EU Takes Aim at China with a Plan to Restrict Sensitive Tech Production
EU’s economic security strategy unveils plan to ban European companies from producing sensitive tech in China.
- EU’s Economic Security Strategy targets supercomputers, artificial intelligence, and advanced microchips.
- Strategy includes a review of inbound investment screening, enhanced export controls, and outbound investment screening.
On June 21, the European Union (EU) has unveiled its intentions to prohibit European companies from manufacturing sensitive technologies, including supercomputers, artificial intelligence, and advanced microchips, in countries such as China.
The European Economic Security Strategy, presented by Commission President Ursula von der Leyen, aims to exert greater influence over the investment and trade activities of European companies globally.
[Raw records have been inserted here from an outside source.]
alpha-dicalcium silicate hydrate (Ca<sub>2</sub>SiO<sub>5</sub>H<sub>2</sub>), (001) facet, top layer Ca, then O, from the bulk band edges | DFT-r2SCAN | ionization potential: 6.1 eV
ordered Sr<sub>0.5</sub>Ca<sub>1.5</sub>Sn (Pmc2<sub>1</sub>), (011) facet, top layer SrSn, then Ca, from the bulk band edges | DFT-HSE06 | ionization potential: 3.2 eV
TaMg<sub>2</sub>N<sub>3</sub> (C2/m), (131) facet, top layer TaMg2N3, then TaMg2N3, from the bulk band edges | DFT-HSE06 | ionization potential: 4.9 eV
stannite Cu2HgGeS4 (I-42m), (101) surface, ending in half a plane of Hg over S, from the bulk band edges | DFT-r2SCAN | ionization potential: 5.0 eV
CoLaB<sub>3</sub>O<sub>7</sub> (Cmme), (021) facet, top layer BO<sub>3</sub>, then B, from the bulk band edges | r²SCAN+U | ionization potential: 6.0 eV
MnSmCsSe<sub>3</sub> (Cmcm), (010) facet, top layer Cs, then 2 Se, from the bulk band edges | r²SCAN+rVV10 (remark: 4f levels left out) | ionization potential: 3.2 eV
sarcopside-type Ni3(PO4)2 (P21/c), (101) surface, ending in 2 O over P, from the bulk band edges | DFT-HSE06 | ionization potential: 9.2 eV
ordered FeSe<sub>1.5</sub>S<sub>0.5</sub> (Pm), (001) facet, top layer S, then Fe, from the bulk band edges | DFT-HSE06 | ionization potential: 5.5 eV
double perovskite WMnCa<sub>2</sub>O<sub>6</sub>, (010) facet, top layer O, then O, from the bulk band edges | DFT-HSE06 | ionization potential: 6.1 eV
SrB<sub>12</sub>H<sub>12</sub> (strontium closo-dodecaborate) (P31c), (11-20) facet, top layer H (out of BH<sub>2</sub>), then H (out of BH), H, B (out of BH), H, B, B, BH (out of BH<sub>2</sub>) and BH, from the bulk band edges | DFT-r2SCAN | ionization potential: 8.1 eV
Cs<sub>3</sub>NpO<sub>4</sub>(OH)<sub>2</sub>·3H<sub>2</sub>O (C2/c), (11-1) facet, top layer 2 H, then O (out of CsO<sub>2</sub>), H, 2 Cs, CsO (out of CsO<sub>2</sub>), O, OH, O<sub>3</sub>H, H, H and H, from the bulk band edges | DFT-r2SCAN | ionization potential: 4.6 eV
Ag<sub>2</sub>BaS<sub>2</sub> (P-3m1), (10-11) facet, top layer Ag, then S, from the bulk band edges | DFT-HSE06 | ionization potential: 4.8 eV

crystal & system & method & remark & energy of the crystal that it was cut from relative to the bulk α (corundum, R-3c) phase [meV per cation] \\
\hline
(010)-cut slab of θ-Al₂O₃ (C2/m) with 3 cationic layers and vacuum on both sides & indexed on a 11.8 × 2.9 × 5.6 Å cell, bare & r²SCAN+rVV10 & not checked against measurements & 76.9 \\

First-principles data

## SnIr$_{5}$VScB$_{2}$ (space group #26)
DFT-r2SCAN results
D$_{calc}$: 14.41 g/cm3
E$_{compound}$ − E$_{competing}$ phases: 116 meV per atom
energy of cohesion: 6.56 eV/atom
density of states at the Fermi energy: 0.21 per eV per atom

First-principles data

Crystal & Space group & Functional & Free-carrier plasma frequency [eV] & rms Fermi velocity ⟨v_F²⟩^(1/2) [×10⁵ m/s] & ρ·λ [×10⁻¹⁶ Ω m²] & Minimum unscreened plasma frequency [eV] & ωp,max [eV] & Best-axis ρλ [×10⁻¹⁶ Ω m²] \\
\hline
Au7 Ca3 Pd2 & R-3m, No. 166 & DFT-r2SCAN & 4.47 & 6.77 & 18.0 & 3.88 & 4.74 & 16.7 \\
Ag1 Mn1 P2 Se6 & C2, No. 5 & r2SCAN+rVV10 & 1.23 & 1.91 & 66.9 & 1.14 & 1.35 & 57.0 \\
Ge2 La4 N1 & Cmce, No. 64 & DFT-r2SCAN & 2.21 & 2.97 & 32.1 & 2.00 & 2.42 & 25.7 \\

The EU heads of government and state are expected to discuss these proposals at the upcoming June 29-30 summit.
While the document refrains from explicitly naming China, it is evident that Beijing, along with Russia, is the primary target of this strategy. EU competition chief Margrethe Vestager clarified during a press briefing that the strategy is “country agnostic.” However, the EU intends to employ a “geopolitical filter” when evaluating risks, recognizing that supply dependencies on systemic rivals should be treated differently from those on allies. The strategy aligns with discussions held at the recent G7 summit, where reducing exposure to China was a prominent theme.
While von der Leyen acknowledged China’s importance as a global partner in addressing challenges such as climate change, she stated to POLITICO that “the vast majority of trade and economic relations with countries and also China is business as usual.”
The European Union (EU) has unveiled a comprehensive economic security strategy to restrict the manufacturing of sensitive technologies, including quantum computing, artificial intelligence, and advanced semiconductors, in countries like China.
The plan involves reviewing inbound investment screening, enhancing export controls, and implementing outbound investment screening to prevent the outsourcing of key industries and technology to potentially problematic nations. The move is driven by concerns over European intellectual property and national security risks associated with excessive outsourcing.
Tobias Gehrke of the European Council on Foreign Relations emphasized the need for a unified approach, stating, “The EU’s division between trade instruments… is increasingly inadequate in the face of… rivalry where economic security and national security are intertwined.” While some EU member states and businesses express caution, the EU executive aims to finalize the initiative by year-end.
As a diplomat from an EU member state said, “we need some time to reflect on this… before we start talking about next steps.”